The paramount issue: Do you know the identity of the custodian at which the assets will be held? If yes, do you have electronic transparency to confirm that the assets continue to remain at the custodian? Can you monitor the accounts to confirm that the assets continue to be managed consistent with the designated objective or mandate? If the manager is engaged as part of a recognized custodian platform, you will generally be able to achieve these two requirements.

 If not, you may have a lot of explaining to do during a regulatory examination. For example, how would you know if anything has occurred to adversely impact the underlying client assets? How are you able to provide ongoing monitoring services of the assets? If you cannot do so, and unless you are being paid solely as a solicitor for the manager, what is the basis for your ongoing advisory fee? Advisors who do not have this ability (or who have an underlying manager who will not permit it) should either think twice about allocating assets to such managers.

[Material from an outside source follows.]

mean size (0.31 eV without RPBE)", "signs": "agree"}, "mean_of_all_copies_eV": {"rev-vdW-DF2": 0.82, "r²SCAN+rVV10": 1.02, "optB88-vdW": 0.84, "RPBE": 1.63}, "in_rev-vdW-DF2": {"copies_by_their_bonds": {"C to 4 Mo; N to 4 Mo": 3, "C to 3 Mo; N to 3 Mo": 2, "C to 2 Mo; N to 3 Mo": 2, "C to 2 Mo; N to 2 Mo": 1, "C to 4 Mo; N to 3 Mo": 1}, "bonds_to_the_slab_Å": {"C–Mo": "1.97 to 2.50", "N–Mo": "2.02 to 2.38"}, "to_the_nearest_other_copy_Å": "2.66 to 3.11", "mean_bader_charge_e": -1.39, "work_function_eV": 4.89, "largest_move_of_a_slab_atom_Å": 0.61, "the_last_copy_is_bonded": "C to 4 Mo; N to 3 Mo", "the_last_copy's_wavenumbers_cm-1": "278 330 386 480 541 1300", "structure_Å": "C 5.46 8.65 1.21; N 5.11 7.47 1.36; C 2.18 6.78 0.57; N 2.42 5.49 0.63; C 2.21 2.49 0.48; N 0.91 2.10 0.53; C -0.47 9.90 0.48; N -0.48 8.54 0.60; C -1.08 5.47 0.55; N -1.52 4.18 0.58; C -3.12 8.97 1.22; N -3.56 10.15 1.30; C 6.24 2.83 0.57; N 5.22 3.73 0.55; C 8.14 6.10 1.20; N 7.32 5.15 1.33; C 9.05 1.38 0.42; N 8.43 0.23 0.59"}}, {"copies": 11, "per_nm²": 9.2, "each_further_copy_eV": {"rev-vdW-DF2": 2.62, "r²SCAN+rVV10": 3.01, "optB88-vdW": 2.5, "RPBE": 3.15, "range": "0.65 eV, 23% of their mean size (0.51 eV without RPBE)", "signs": "agree"}, "mean_of_all_copies_eV": {"rev-vdW-DF2": 1.15, "r²SCAN+rVV10": 1.38, "optB88-vdW": 1.14, "RPBE": 1.9}, "in_rev-vdW-DF2": {"copies_by_their_bonds": {"C to 4 Mo; N to 4 Mo": 5, "C to 4 Mo; N to 3 Mo": 2, "C to 2 Mo; N to 2 Mo": 2, "C to 1 Mo": 1, "C to 3 Mo; N to 1 Mo": 1}, "bonds_to_the_slab_Å": {"C–Mo": "1.98 to 2.63", "N–Mo": "2.05 to 2.47"}, "to_the_nearest_other_copy_Å": "2.42 to 2.89", "mean_bader_charge_e": -1.28, "work_function_eV": 5.94, "largest_move_of_a_slab_atom_Å": 0.79, "the_last_copy_is_bonded": "C to 4 Mo; N to 3 Mo", "the_last_copy's_wavenumbers_cm-1": "341 365 407 481 529 1165", "structure_Å": "C 2.88 7.01 0.54; N 1.72 6.33 0.53; C -1.23 5.49 0.49; N -1.31 4.15 0.56; C 8.29 5.70 1.34; N 7.97 4.53 1.46; C -0.48 8.54 0.52; N -1.58 9.32 0.65; C 3.87 1.62 2.74; N 3.67 1.82 3.88; C 2.96 4.38 1.38; N 3.83 4.90 2.04; C 5.28 2.83 0.18; N 5.60 4.16 0.14; C 5.98 7.80 0.58; N 7.25 8.29 0.58; C 7.46 1.51 1.29; N 6.71 0.51 1.37; C 9.83 1.02 0.57; N 9.37 -0.25 0.56; C 2.06 1.33 0.56; N 1.10 2.26 0.60"}}, {"copies": 14, "per_nm²": 11.6, "mean_of_all_copies_eV": {"rev-vdW-DF2": 1.58, "r²SCAN+rVV10": 1.84, "optB88-vdW": 1.53, "RPBE": 2.25}, "in_rev-vdW-DF2": {"copies_by_their_bonds": {"C to 4 Mo; N to 4 Mo": 6, "C to 1 Mo": 4, "C to 4 Mo; N to 3 Mo": 1, "C to 2 Mo; N to 2 Mo": 1, "C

Secondly, assuming you can satisfactorily address the above, what type of initial and ongoing due diligence have you done on the managers to which you allocate client assets? If you obtain access to the manager via a custodian or third-party platform sponsor, is it enough to say the platform sponsor does it? Maybe before, but no longer. If you want to rely on the custodian or platform sponsor, it is the advisor’s obligation to ascertain, in writing, what due diligence the custodian or sponsor conducts on an initial and ongoing basis (e.g., site visits, ADV review, financial review, regulatory/disciplinary proceedings, material litigation/arbitration, style drift, loss of key personnel, best execution determination, confirmation of a business continuity plan, proof of E&O insurance). The advisor should maintain a file of the sponsor’s due diligence process, together with documentation of any additional due diligence or reviews conducted by the advisor.

What if you retain managers directly and not in conjunction with a platform? If you do, then your due diligence burden is magnified. Unless you engage a third-party due diligence provider, the advisor will be exclusively responsible for initial and ongoing due diligence. Even if you utilize the service of a third-party due diligence provider, just as with the custodian or platform sponsor, you will have an obligation to ascertain, in writing, what is the provider’s initial and ongoing due diligence process. Are you provided with any initial or ongoing written reports on each manager?

Is there any less of a burden if the advisor does not directly engage the manager, but recommends the manager to his clients, who then contract directly with the manager? From a client liability standpoint, depending upon the scope of the recommending advisor’s role and contractual obligations to the client and manager, perhaps. However, unless you can demonstrate that your role was exclusively that of a solicitor (your role was merely to introduce the client to the manager, and it is the manager who has the fiduciary obligation), and you have correspondingly clearly indicated the limitations of your role to the client in writing (in your Part 2A, the solicitor disclosure document or some other written document), regulators will still want to understand both your initial and ongoing due diligence and review processes.

Gone are the days when you could merely explain your due diligence and review processes. Today, the SEC wants an advisor to not only explain, but be able to submit evidence thereof. Many advisors are woefully underprepared for such inquiries. If you are one of them, get to work.